November 12, 2008 / 9:42 PM / in 9 years

CANADA STOCKS-TSX dives as commodities wilt on economic outlook

*TSX drops 5.5 percent

*Panic selling, drop in commodities drive rout

*Market bellwethers are among biggest decliners

(Adds details, comments, official closing data)

By Wojtek Dabrowski

TORONTO, Nov 12 (Reuters) - The benchmark index of the Toronto Stock Exchange dropped more than 5 percent on Wednesday, as weakness in commodity prices and nagging economic worries spurred another round of panic selling.

The session saw nine of the 10 subgroups of the S&P/TSX composite index .GSPTSE give up ground. The key energy and materials sectors dropped 7.5 percent and 9.9 percent, respectively. Financials fell 4.4 percent.

“A section of the market -- and myself included -- thought that perhaps we saw panic peak in October,” said Elvis Picardo, analyst and strategist at Global Securities in Vancouver. “No such luck.”

The biggest losers included bellwether names including Potash Corp (POT.TO), EnCana Corp (ECA.TO) and Canadian Pacific Railway (CP.TO) as investors appeared to dump equities wholesale in hopes of escaping the market meltdown.

“These (stocks) are barometers of market sentiment so when something like this happens, investors basically get even more panicky,” Picardo said.

Potash fell 11.2 percent to close at C$86.25, EnCana gave up 6.2 percent to end at C$53.44 and Canadian Pacific fell 8 percent to C$45.71.

The rout was even more pronounced because commodity prices fell once again. U.S. gold futures ended 2 percent lower as investors shunned the bullion market as the dollar rose in a flight to safety. Oil shed 5 percent as the U.S. government chopped its global demand growth forecast again because of economic worries.

The S&P/TSX composite index .GSPTSE fell 501.43 points, or 5.3 percent, to close at 8,922.57.
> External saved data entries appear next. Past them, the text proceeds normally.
Relaxed structures from a DFT study of the aqueous cleavage of the Si-O bond of Si(CH2Cl)(OH)2-OSiH3 (a cluster model of a low-k film or a silane's monolayer) by H3PO4; 3 further explicit waters

They can include metastable forms and fragments. Learned potentials proposed many of the starting structures.

The reactants' complex (1 C, 1 Cl, 16 H, 10 O, 1 P and 2 Si atoms, singlet), relaxed in B3LYP-D4 in a continuum of water:
31
pbc="F F F"
O 0.041 0.227 1.501
Si 0.565 -1.268 1.08
O 1.186 -1.284 -0.438
C 1.815 -1.809 2.356
Cl 3.277 -0.722 2.349
O -0.652 -2.347 1.079
Si -2.256 -2.68 0.902
O -0.57 3.191 -0.841
P -1.524 2.015 -1.251
O -2.796 2.761 -1.835
O -0.932 1.335 -2.517
O -1.836 1.079 -0.135
O -0.567 -1.17 -2.532
O 1.447 2.42 0.622
O 2.645 0.775 -1.252
H -0.703 0.59 0.936
H 1.788 -0.537 -0.73
H 1.399 -1.775 3.372
H 2.176 -2.827 2.16
H -3.063 -1.694 1.659
H -2.498 -4.043 1.424
H -2.619 -2.619 -0.535
H 0.222 2.934 -0.261
H -3.286 3.297 -1.187
H -0.828 0.302 -2.507
H 0.054 -1.323 -1.776
H -1.368 -1.674 -2.318
H 1.063 1.68 1.15
H 1.843 3.041 1.253
H 2.377 1.466 -0.604
H 3.599 0.66 -1.123

The products' complex (1 C, 1 Cl, 16 H, 10 O, 1 P and 2 Si atoms, singlet), relaxed in B3LYP-D4 in a continuum of water:
31
pbc="F F F"
O 0.145 0.995 2.451
Si -0.541 -0.004 1.372
O -2.165 0.194 1.355
C -0.02 -1.763 1.694
Cl -0.763 -2.92 0.508
O 2.781 0.918 1.89
Si 3.921 -0.048 2.614
O 2.35 0.673 -0.71
P 0.976 0.576 -1.264
O -0.143 0.427 -0.167
O 0.828 -0.673 -2.188
O 0.589 1.865 -2.052
O -1.553 -1.324 -2.861
O -1.88 2.2 -2.609
O -3.169 0.197 -1.257
H 1.136 1.052 2.405
H -2.712 -0.065 2.112
H 1.071 -1.874 1.614
H -0.325 -2.088 2.698
H 3.775 0.163 4.071
H 3.689 -1.477 2.282
H 5.288 0.331 2.178
H 2.681 0.863 0.896
H -2.942 0.186 -0.301
H -0.13 -0.938 -2.461
H -2.184 -0.856 -2.26
H -1.705 -2.27 -2.714
H -2.059 2.055 -3.551
H -0.406 1.981 -2.301
H -2.405 1.509 -2.132
H -4.133 0.115 -1.309

An intermediate (1 C, 1 Cl, 16 H, 10 O, 1 P and 2 Si atoms, singlet), relaxed in B3LYP-D4 in a continuum of water:
31
pbc="F F F"
O 0.483 1.372 -1.992
Si -0.024 1.322 -0.387
O -1.577 0.707 -0.036
C -0.505 3.181 -0.226
Cl -1.871 3.686 -1.35
O 1.082 1.442 0.843
Si 2.163 0.46 1.609
O -1.671 -1.755 -0.861
P -0.103 -1.889 -0.82
O 0.278 -3.003 0.178
O 0.399 -2.429 -2.182
O 0.484 -0.538 -0.473
O 0.938 -0.565 -3.795
O -1.828 -0.401 2.547
O -0.613 -2.797 2.514
H 0.406 2.241 -2.413
H -2.297 1.356 -0.074
H -0.857 3.426 0.784
H 0.334 3.849 -0.467
H 3.173 -0.083 0.67
H 1.493 -0.652 2.321
H 2.857 1.31 2.608
H -1.924 -0.828 -0.57
H -0.086 -2.915 1.162
H 0.629 -1.699 -2.892
H 1.877 -0.567 -4.039
H 0.822 0.203 -3.173
H -1.739 0.005 1.657
H -1.393 0.222 3.149
H -1.05 -1.9 2.566
H 0.125 -2.761 3.143

A reactant or product on its own (1 C, 1 Cl, 6 H, 6 O, 1 P and 1 Si atoms, singlet), relaxed in B3LYP-D4 in a continuum of water:
16
pbc="F F F"
O -0.438 0.632 3.181
P -0.847 0.11 1.871
O -2.341 0.428 1.446
O -0.652 -1.457 1.8
O -0.065 0.716 0.655
Si 0.292 0.287 -0.911
O -0.364 1.337 -1.959
O -0.326 -1.226 -0.981
C 2.128 0.384 -1.152
Cl 2.976 -0.682 0.046
H -3.021 0.175 2.096
H -0.689 -1.821 0.888
H -1.325 1.441 -2.044
H -0.25 -1.78 -1.774
H 2.502 1.407 -1.006
H 2.421 0.047 -2.157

The relatively unimportant health care subgroup was the day’s sole advancer, eking out a scant gain of 0.21 percent.

“I think what it’s reflective of is just the panic that’s out there,” said Michael Sprung, president at Sprung & Co. Investment Counsel.

He also said the deadline for 2008 hedge fund redemptions is nearing, “so if people are going to bail, they’re bailing now.”

Hedge funds and mutual funds alike have had to sell assets to satisfy investors who want their money back. This forced selling has produced further market drops, in turn prompting more investors to pull out of funds.